Either the Fed and the OCC are unaware of this thing called “computers” which allows them to find out what a bank’s trading desk somewhere, anywhere in the world has done at any point in the past 30 or so years, or they really felt the need to stretch their legs around London’s Canary Wharf, or they heard very good news about Citi’s seafood buffet at its London HQ, but whatever the reason Reuters reports that “the U.S. Federal Reserve and Office of the Comptroller of the Currency have sent investigators to Citigroup’s London headquarters as part of an international investigation into alleged manipulation of the global currency market, a source familiar with the matter told Reuters on Wednesday.”

More from the source:

[The visit] comes after Citi last week fired its head of European spot foreign exchange trading Rohan Ramchandani, following a prolonged period on leave.

 

The Fed and OCC officials, who have been at Citi’s Canary Wharf office in London this week, are at the preliminary stage of information-gathering and their presence is “independent” of Ramchandani’s sacking, the source said.
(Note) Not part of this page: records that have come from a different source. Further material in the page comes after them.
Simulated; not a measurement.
{"formula": "Fr2AmF7", "space_group": "C2/c", "property": "relaxed structure and formation energy", "method": {"name": "r²SCAN", "program": "dft", "known_error": "On compounds of Pa to Cm in our tests, with or without rVV10, it missed over 50 measured formation enthalpies by 0.07 to 0.08 eV per atom and 147 volumes by 2.2% on average."}, "notes": ["DFT took every step of the relaxation. No distortion of lower symmetry was looked for, except any that an order of spins or orbitals brings, so the crystal may be unstable against one.", "The values with spin–orbit coupling rest on a further run, with no atom moved and the spins started along c. All the others leave it out. With Pa to Cm we haven't tested the coupling's effect on the formation energy against measurement, and it can differ much between functionals and between programs.", "The hull is built from a list of measured and predicted phases of these elements, in the same method. Most of those were relaxed by a learned potential and then loosely by DFT, which in a few left the potential's cell as it was.", "The density takes Am's mass number as 243.", "A label such as F1 counts that element's sites, in the structure's order.", "Our list of phases has no other structure of this formula, so none was compared.", "Nearly all the compounds of Am and Fr from which the hull is built are copies of like elements' compounds, so a missing competing phase is likelier than usual.", "A partly filled 5f shell has several states in r²SCAN, and a calculation can end in one that is up to 0.1 eV per atom above the lowest, with another gap and another ranking of the magnetic orders. In our tests against measurement, r²SCAN bound trivalent americium too weakly, by about 0.8 eV for each Am atom, and tetravalent by 0.4. So it can make americium divalent where it really isn't.", "The moments on americium are the spins alone, without the orbital moment. In trivalent americium, the usual kind, the orbital moment cancels the spin, so americium may really have no moment.", "Francium and americium have no stable isotopes, so this crystal is radioactive.", "With spin–orbit coupling a gap in r²SCAN is usually too narrow, so it needn't be nearer the real one than the gap without.", "r²SCAN can choose the wrong magnetic order, or give one to a crystal that really has none."], "caution": "Some of these results are doubtful; see the notes after them.", "values": {"formation_energy_eV_per_atom": -3.082, "energy_above_hull_meV_per_atom": 13, "band_gap_eV": 1.17, "gap_is_direct": false, "least_direct_gap_eV": 1.19, "density_g_per_cm3": 7.27, "volume_Å3_per_atom": 18.79, "magnetic_order": "ferromagnetic", "kind_of_order_is_decided_in_this_method": false, "net_moment_μB_per_formula_unit": 4.0, "formation_energy_with_spin_orbit_eV_per_atom": -3.147, "band_gap_with_spin_orbit_eV": 1.04, "dimensions_of_bonding": 3, "is_polar": false, "nearest_neighbours_Å": {"Am–F": 2.13, "Fr–F": 3.01}, "neighbours": {"Fr": "10 F at 3.01 to 3.37 Å [1 more F at 3.95 Å]", "Am": "9 F (7 at 2.13 to 2.20 and 2 at 2.60 Å)", "F1": "1 Am at 2.15 Å and 4 Fr (2 at 3.09 and 2 at 3.35 Å)", "F2": "2 Am at 2.20 and 2.60 Å (120° apart) and 2 Fr at 3.01 and 3.37 Å", "F3": "1 Am at 2.16 Å and 3 Fr (1 at 3.14, 1 at 3.20 and 1 at 3.32 Å)", "F4": "1 Am at 2.13 Å and 3 Fr (1 at 3.05, 1 at 3.06 and 1 at 3.24 Å)"}, "lowest_mixture_of_other_formulas": [{"formula": "Fr3AmF8", "space_group": "I4/mmm", "share_of_atoms": 0.6, "formation_energy_eV_per_atom": -3.061, "structure_is_by_analogy": true}, {"formula": "FrAmF6", "space_group": "R-3", "share_of_atoms": 0.4, "formation_energy_eV_per_atom": -3.144, "structure_is_by_analogy": true}], "energy_above_that_mixture_meV_per_atom": 13}, "structure": {"cell": {"a": 14.57, "b": 7.347, "c": 8.26, "beta": 121.79}, "sites": [["Fr", "8f", 0.1707, 0.0189, 0.1236], ["Am", "4e", 0, 0.4619, 0.25], ["F", "4e", 0, 0.1686, 0.25], ["F", "8f", 0.0711, 0.3878, 0.0806], ["F", "8f", 0.0965, 0.3016, 0.7809], ["F", "8f", 0.1611, 0.3868, 0.4625]], "relaxed_in": "r²SCAN", "before_relaxation": {"source": "a guess, made by putting other elements into another crystal's structure, with its cell estimated from like compounds, by learned potentials and a fit to DFT's volumes", "space_group": "C2/c", "cell": {"a": 14.987, "b": 7.468, "c": 9.565, "beta": 127.22}, "sites": [["Fr", "8f", 0.173, 0.0359, 0.1076], ["Am", "4e", 0, 0.439, 0.25], ["F", "4e", 0, 0.1416, 0.25], ["F", "8f", 0.0778, 0.3825, 0.1243], ["F", "8f", 0.11, 0.3222, 0.826], ["F", "8f", 0.1586, 0.3676, 0.4987]]}}, "notes_on_the_results": {"notes": ["Through its 9 F, Am shares edges with 2 Am. That count leaves out Fr.", "The formation energy is relative to bcc Fr (a calculated form, as the solid has never been made), distorted double hcp Am (antiferromagnetic in r²SCAN, unlike the real metal) and F₂ molecules.", "The magnetic order is undecided, since the lowest states are too close to rank with confidence.", "The band gap is indirect, from a point near k = (0.08, 0.33, −0.19) to the zone-boundary point k = (0.5, 0.5, −0.5). At their nearest, the two edges' k-points lie 0.28 Å⁻¹ apart. Both edges of the gap belong to the majority spin. The least direct gap within one spin lies at the zone-boundary point k = (0.5, 0.5, −0.5). r²SCAN puts the filled 5f levels of americium too high and the empty ones too low, so the real gap may be much wider than r²SCAN's, as it was by 1.5 to 2 eV in our tests of three dioxides. Here k is in the reciprocal axes of the conventional cell."]}, "run_times": {"relaxation_and_ground_state": ["r²SCAN single point, 5 runs (20 atoms, spin-polarised): from 67 s (3×3×3 k-mesh, light settings) to 2.4 min (24 k-points) on 4 vCPUs (Intel Xeon), summing to 8.1 min.", "r²SCAN single point, 33 runs (spin-polarised): from 26 s (20 atoms, 36 k-points, light settings) to 14 min (80 atoms, 32 k-points) on 16 vCPUs, summing to 78 min.", "r²SCAN single point, 2 runs (spin-polarised, light settings): 5.0 min (40 atoms, 64 k-points) and 8.0 min (80 atoms, 8 k-points) on 32 vCPUs (Intel Xeon).", "r²SCAN relaxation, 4 runs (20 atoms, spin-polarised): from 63 s (48 k-points, 2 steps) to 11 min (45 k-points, 14 steps) on 16 vCPUs (Intel Xeon), summing to 25 min.", "r²SCAN single point with band energies, 3 runs (20 atoms, spin-polarised): from 44 s (16 k-points, bands at 17 k-points) to 2.2 min (128 k-points, bands at 46 k-points) on 16 vCPUs (Intel Xeon), summing to 4.9 min.", "r²SCAN+SOC single point with band energies, 2 runs (20 atoms, 16 k-points): 3.6 min (bands at 17 k-points) and 24 min (with a search for the band edges over many further k-points) on 16 vCPUs (Intel Xeon).", "Together these used 43 vCPU-hours."]}}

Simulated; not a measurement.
{"formula": "Cr2IrC", "space_group": "R3m", "property": "optical response and colour of a metal", "method": {"name": "r²SCAN", "program": "dft", "known_error": "In our tests on 21 metals, its reflectance near 633 nm missed the measured one by 4 percentage points in the median, but by 19 to 28 in copper, TiN and AuAl₂, and in an earlier test by 38 in VN."}, "notes": ["The spectrum is that of independent particles, without local fields or spin–orbit coupling. The free electrons' damping isn't calculated, but taken as 0.1 eV. The transitions between bands are smeared by 0.1 eV, and their lifetimes, which would smooth peaks and dips, are left out.", "A reflectance is a flat surface's at normal incidence, and the colour is that of its mirror reflection in daylight. They and ε are means over polarisations. The film is free-standing and has that mean ε, and the sunlight is AM1.5G. The sphere is far smaller than the wavelength, and a value for a range is a mean over photon energy.", "These are the figures of the magnetic order that is given, and can change much with that order. The plasma energy and colour can be far off if the moments are false. Its magnetic order, with its orbitals, has less symmetry than the structure, and so adds to any difference between polarisations. Domains, or warmth, would average that part out.", "The lowest plasmon is taken as the first energy at which ε₁ rises through zero with an ε₂ under 2, or under 5 if that zero is sharp. The strongest peak of energy loss can lie far higher. Over 8 eV ε₁ often grazes zero, so the plasmon can be many eV wide, and another zero could have counted. Its energy hasn't been tested against measurement.", "The remaining notes are on the crystal's structure and ground state.", "r²SCAN puts the magnetic metals Cr, Fe and Co too low in energy beside many of their compounds, so one that has been made can seem unstable, most of all where that element is among its competing phases.", "r²SCAN can give a metal moments that are too large, or that the real one lacks, and can choose the wrong order."], "caution": "The crystal's structure or ground state is in some doubt; see the notes after the results.", "structure": {"cell": {"a": 2.774, "c": 19.538}, "sites": [["Cr", "3a", 0, 0, 0], ["Cr", "3a", 0, 0, 0.2169], ["Ir", "3a", 0, 0, 0.4434], ["C", "3a", 0, 0, 0.6056]], "relaxed_in": "r²SCAN", "starting_structure": "a calculated one from the Alexandria database"}, "values": {"unscreened_plasma_energy_of_free_electrons_eV": 3.81, "polarisation_of_plasmon_and_onset": "across c", "lowest_plasmon_eV": 12.19, "interband_onset_eV": null, "reflectance_percent": {"450 nm": 67, "550 nm": 67, "633 nm": 63, "650 nm": 63}, "permittivity_at_633_nm": {"ε1": 4.4, "ε2": 42}, "interband_ε2": {"0.5 eV": 98, "0.75 eV": 58, "1 eV": 50, "1.25 eV": 48, "1.5 eV": 43, "2 eV": 42, "3 eV": 18, "5 eV": 10}, "colour_CIELAB": {"L*": 85, "a*": -2, "b*": 0, "C*": 2}, "sunlight_absorbed_by_an_opaque_piece_percent": 34, "daylight_through_a_10_nm_film_percent": 9, "width_of_hyperbolic_range_eV": null, "absorption_of_a_small_sphere_in_water_um2_per_um3": {"400 to 700 nm": 8.6, "700 to 1350 nm": 3.0}, "mean_interband_ε2_from_800_to_2500_nm": 55}, "ground_state": {"method": "r²SCAN", "program": "dft", "energy_above_hull_meV_per_atom": 57, "magnetic_order": "antiferromagnetic"}, "notes_on_the_results": {"notes": ["The free electrons' plasma energy is 3.81 eV (4.3 across c and 2.6 along c). The plasmon is given for light polarised across c, where the crystal conducts best. That polarisation's ε₁ first rises through zero at 1.03 eV, but with an ε₂ of 48 that is too damped to count as a plasmon. The lowest zero that is sharp, or has little loss, is the plasmon at 12.19 eV.", "For light polarised across c, the ε₂ of the transitions between bands is already over 1 at 0.3 eV, the lowest energy that is looked at, so no onset is given. A clear window, in which it stays under 1 just above the plasmon, is looked for only where the plasmon lies under 5 eV.", "At 633 nm, depending on the polarisation, the reflectance runs from 61 to 65%, a contrast of 4 points.", "The absorption of a small sphere of it in water has no strong, clear peak between 0.5 and 5 eV, but rises to 53 μm² per μm³ by 5 eV. The sphere's plasmon needs ε₁ near −3.5 and a small ε₂.", "From 0.3 eV, the lowest energy that is looked at, to 1.07 eV, ε₁ is negative for one polarisation and positive for another, and that is the widest of several such stretches. But to count as hyperbolic it has to be larger in size than ε₂ in both, and no such range is 0.05 eV wide. Within that stretch it comes nearest at 0.74 eV, where ε is −13 + 62i across c and 14 + 62i along c.", "The order of its spins splits polarisations that the structure makes alike, so its contrast between polarisations and any hyperbolic range may owe something to that order, and aren't given as values.", "The remaining notes are on the crystal's structure and ground state.", "In its magnetic order, a distortion shifts atoms by up to 0.02 Å, which is averaged out in the structure that is given."]}, "run_times": {"this_property": ["r²SCAN single point with independent-particle optics (8 atoms, 3,136 k-points, 112 bands, k·p interpolation between the k-points, spin-polarised): 4.8 min on 16 vCPUs (AMD EPYC)."]}}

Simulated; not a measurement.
{"formula": "Ba5Rh2", "space_group": "C2/c", "property": "relaxed structure and formation energy", "method": {"name": "r²SCAN", "program": "dft", "known_error": "On alloys and other crystals with few anions or none in our tests, it missed measured formation enthalpies by 0.05 eV per atom and volumes by 1.5% on average. Its competing phases and elements may have used any of our builds. Put on one zero, their energies agreed within 0.13 meV per atom in nine of ten, but about one magnetic run in fifty ended in another state."}, "notes": ["A learned potential took the relaxation's first steps, and DFT finished it. No distortion of lower symmetry was looked for, except any that an order of spins or orbitals brings, so the crystal may be unstable against one.", "The hull is built from a list of measured and predicted phases of these elements, in the same method. Most of those were relaxed by a learned potential and then loosely by DFT, which in a few left the potential's cell as it was.", "In our tests the cohesive energies of 22 transition metals missed by 0.4 eV per atom on average, and a compound carries its elements' errors in proportion.", "The states at the Fermi level are averaged over about 0.1 eV.", "A label such as Ba1 counts that element's sites, in the structure's order.", "The formation energy is relative to bcc Ba and fcc Rh."], "values": {"formation_energy_eV_per_atom": -0.18, "energy_above_hull_meV_per_atom": 44, "cohesive_energy_eV_per_atom": 3.19, "band_gap_eV": 0.0, "states_at_fermi_level_per_eV_per_atom": 0.68, "unenhanced_sommerfeld_coefficient_mJ_per_K2_per_mol_of_atoms": 1.61, "density_g_per_cm3": 5.41, "volume_Å3_per_atom": 39.12, "magnetic_order": "none", "dimensions_of_bonding": 3, "is_polar": false, "nearest_neighbours_Å": {"Ba–Rh": 3.0}, "neighbours": {"Ba1": "4 Rh (2 at 3.24 and 2 at 3.48 Å) and 4 Ba (2 at 3.82 and 2 at 3.93 Å)", "Ba2": "3 Rh (1 at 3.05, 1 at 3.06 and 1 at 3.82 Å, the nearest two 140° apart) and 3 Ba (1 at 3.92, 1 at 3.93 and 1 at 4.01 Å)", "Ba3": "3 Rh (1 at 3.00, 1 at 3.54 and 1 at 3.59 Å) and 1 Ba at 3.82 Å", "Rh": "8 Ba at 3.00 to 3.82 Å"}, "lowest_mixture_of_other_formulas": [{"formula": "Ba3Rh", "space_group": "C2/m", "share_of_atoms": 0.857, "formation_energy_eV_per_atom": -0.224, "structure_is_by_analogy": true}, {"formula": "BaRh", "space_group": "R-3m", "share_of_atoms": 0.143, "formation_energy_eV_per_atom": -0.223, "structure_is_from": "Alexandria"}], "energy_above_that_mixture_meV_per_atom": 44}, "structure": {"cell": {"a": 17.97, "b": 7.445, "c": 8.2, "beta": 93.37}, "sites": [["Ba", "4e", 0, 0.0484, 0.25], ["Ba", "8f", 0.0902, 0.406, 0.9065], ["Ba", "8f", 0.211, 0.0729, 0.3345], ["Rh", "8f", 0.1089, 0.2293, 0.5744]], "relaxed_in": "r²SCAN", "before_relaxation": {"source": "a calculated one from the Open Quantum Materials Database", "space_group": "C2/c", "cell": {"a": 18.055, "b": 7.404, "c": 8.261, "beta": 95.71}, "sites": [["Ba", "4e", 0, 0.0612, 0.25], ["Ba", "8f", 0.0898, 0.3956, 0.9136], ["Ba", "8f", 0.2141, 0.0765, 0.3237], ["Rh", "8f", 0.1101, 0.2213, 0.5765]]}}, "notes_on_the_results": {"notes": ["Learned potentials relaxed some other structures of this formula and put them higher, and DFT didn't calculate them. The nearest is in space group P6_3/mmc, and is estimated to lie about 125 meV per atom higher.", "The relaxed crystal is itself among the listed phases, one from OQMD.", "No lower state came from starting with parallel or opposed spins."]}, "run_times": {"relaxation_and_ground_state": ["The learned potential PET-MAD, first guess at the structure, which DFT may not use (14 atoms): 12 s on 4 vCPUs (Intel Xeon).", "r²SCAN single point (14 atoms, 24 k-points, spin-polarised): 61 s on 4 vCPUs (AMD EPYC).", "r²SCAN single point, 9 runs (14 atoms, 75 k-points, light settings): from 7 s to 83 s (spin-polarised) on 16 vCPUs, summing to 5.3 min.", "r²SCAN relaxation, 2 runs (14 atoms): 17 s (162 k-points, 2 steps) and 28 s (72 k-points, 7 steps) on 16 vCPUs (AMD EPYC).", "r²SCAN single point with band energies (14 atoms, 100 k-points, bands at 112 k-points): 23 s on 16 vCPUs (AMD EPYC).", "Together these used 1.8 vCPU-hours."]}}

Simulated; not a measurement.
{"formula": "K2CoF4", "space_group": "C2/m", "property": "relaxed structure and formation energy", "method": {"name": "r²SCAN+U (U = 2.3 eV on Co)", "program": "dft", "known_error": "On oxides and halides with a U in our tests, it missed measured formation enthalpies by 0.03 eV per atom and volumes by 1% on average. Its competing phases and elements may have used one too. Put on one zero, their energies agreed within 0.13 meV per atom in nine of ten, but about one magnetic run in fifty ended in another state."}, "notes": ["A learned potential took the relaxation's first steps, and DFT finished it. No distortion of lower symmetry was looked for, except any that an order of spins or orbitals brings, so the crystal may be unstable against one.", "The hull is built from a list of measured and predicted phases of these elements, in the same method. Most of those were relaxed by a learned potential and then loosely by DFT, which in a few left the potential's cell as it was.", "The energies of the metals with a U, and of O₂, F₂ and Cl₂, each have a shift that is fitted to measured formation enthalpies.", "In our tests on fluorides of Cr and Co, the method favoured the metal's higher valence by about 0.2 eV per metal atom, which bears on the energy above the hull.", "A label such as F1 counts that element's sites, in the structure's order.", "The formation energy is relative to bcc K, Co's fitted energy and F₂'s fitted energy.", "Our list of phases has no other structure of this formula, so none was compared.", "Its gap is called direct or indirect in the zone of the magnetic cell, which is twice as large as the crystal's primitive cell and folds its bands.", "In our tests on five chlorides and bromides, the gap in r²SCAN with a U was up to 1.5 eV too narrow. We have tested no fluoride, whose gap may be several eV too narrow.", "r²SCAN+U can choose the wrong magnetic order, or give one to a crystal that really has none.", "With a U, an order of the d orbitals can distort a crystal far more than it really does."], "caution": "Some of these results are doubtful; see the notes after them.", "structure": {"cell": {"a": 5.738, "b": 5.749, "c": 7.132, "beta": 113.69}, "sites": [["K", "4i", 0.3528, 0, 0.7103], ["Co", "2a", 0, 0, 0], ["F", "4e", 0.25, 0.25, 0], ["F", "4i", 0.1527, 0, 0.3111]], "relaxed_in": "r²SCAN+U (U = 2.3 eV on Co)", "before_relaxation": {"source": "a calculated one from the Materials Project", "space_group": "I4/mmm", "cell": {"a": 4.125, "c": 13.218}, "sites": [["K", "4e", 0, 0, 0.3552], ["Co", "2a", 0, 0, 0], ["F", "4c", 0, 0.5, 0], ["F", "4e", 0, 0, 0.1542]]}}, "values": {"formation_energy_eV_per_atom": -2.774, "energy_above_hull_meV_per_atom": 0, "band_gap_eV": 3.88, "gap_is_direct": true, "least_direct_gap_eV": 3.88, "density_g_per_cm3": 3.29, "volume_Å3_per_atom": 15.39, "magnetic_order": "antiferromagnetic", "kind_of_order_is_decided_in_this_method": true, "net_moment_μB_per_formula_unit": 0.0, "dimensions_of_bonding": 3, "is_polar": false, "nearest_neighbours_Å": {"Co–F": 2.03, "K–F": 2.61}, "neighbours": {"K": "9 F at 2.61 to 2.90 Å", "Co": "6 F at 2.03 Å [CoF₆ octahedron]", "F1": "2 Co at 2.03 Å (180° apart) and 4 K (2 at 2.77 and 2 at 2.78 Å)", "F2": "1 Co at 2.03 Å and 5 K at 2.61 to 2.90 Å"}, "shortest_distances_of_other_pairs_Å": {"K–Co": 3.42, "K–K": 3.78}, "lowest_mixture_of_other_formulas": [{"formula": "K3Co2F7", "space_group": "I4/mmm", "share_of_atoms": 0.857, "formation_energy_eV_per_atom": -2.742, "structure_is_from": "the Materials Project"}, {"formula": "KF", "space_group": "Fm-3m", "share_of_atoms": 0.143, "formation_energy_eV_per_atom": -2.939, "structure_is_from": "the Materials Project"}], "energy_above_that_mixture_meV_per_atom": -4}, "measured": ["The measured magnetic order is antiferromagnetic, by magnetic measurements, at low temperature (Breed et al., Physica, 1969).", "The measured Néel temperature is 107 K, by magnetic measurements (Breed et al., Physica, 1969).", "A real order can be non-collinear, or repeat over a longer distance than any of the few arrangements that are calculated.", "Measured on K2CoF4 (I4/mmm): density 3.22 g/cm³."], "notes_on_the_results": {"notes": ["The crystal's structure is within 0.1 Å of space group I4/mmm.", "The crystal's relaxation began in space group I4/mmm with 7 atoms in the primitive cell, and didn't keep that symmetry.", "Through its 6 F, Co shares corners with 4 Co (Co–F–Co 180°). That count leaves out K.", "Occupations of the d shells' natural orbitals, out of 1 for each spin, with U = 2.3 eV on Co: Co, majority 1.00 × 4, 0.99 and minority 1.00 × 2, 0.10, 0.09, 0.03.", "The electrons with a U may settle in several states, and this is the lowest that a search found in this cell. The orbitals with a U have less symmetry than the starting structure, and the atoms were free to follow."]}, "run_times": {"relaxation_and_ground_state": ["r²SCAN+U single point, 3 runs (7 atoms, 100 k-points, spin-polarised): 11 to 13 s each on 4 vCPUs (AMD EPYC), summing to 36 s.", "r²SCAN+U search for the lowest filling of the orbitals, 3 runs (spin-polarised, light settings): from 11 s (14 atoms, 15 k-points) to 75 s (7 atoms, 32 k-points) on 4 vCPUs (AMD EPYC), summing to 2.1 min.", "r²SCAN+U single point, 19 runs: from 4 s (7 atoms, 96 k-points, light settings) to 16 s (7 atoms, 96 k-points, spin-polarised) on 4 vCPUs (AMD EPYC), summing to 3.4 min.", "r²SCAN+U single point (28 atoms, 32 k-points, spin-polarised, light settings): 9 s on 16 vCPUs (AMD EPYC).", "r²SCAN+U relaxation (7 atoms, 100 k-points, spin-polarised, 5 steps): 17 s on 4 vCPUs (AMD EPYC).", "r²SCAN+U relaxation, 4 runs (spin-polarised): from 7 s (7 atoms, 96 k-points, 4 steps) to 17 s (14 atoms, 192 k-points, 4 steps) on 16 vCPUs (AMD EPYC), summing to 48 s.", "r²SCAN+U single point with band energies, 2 runs (14 atoms, 192 k-points, spin-polarised): 15 s (bands at 10 k-points) and 20 s (bands at 79 k-points) on 16 vCPUs (AMD EPYC).", "Together these used 50 vCPU-minutes."]}}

The Federal Reserve and OCC, which is an independent bureau of the U.S. Treasury, both declined to comment. A spokesman for Citigroup also declined to comment.

 

Last year, Britain’s Financial Conduct Authority began a formal investigation into possible manipulation in the $5.3 trillion-a-day global FX market. The U.S. Justice Department is also engaged in an active investigation of possible manipulation of the market, the world’s largest.

We eagerly look forward to the Fed’s Yelp review of the various food options at Citi’s Canary Wharf office.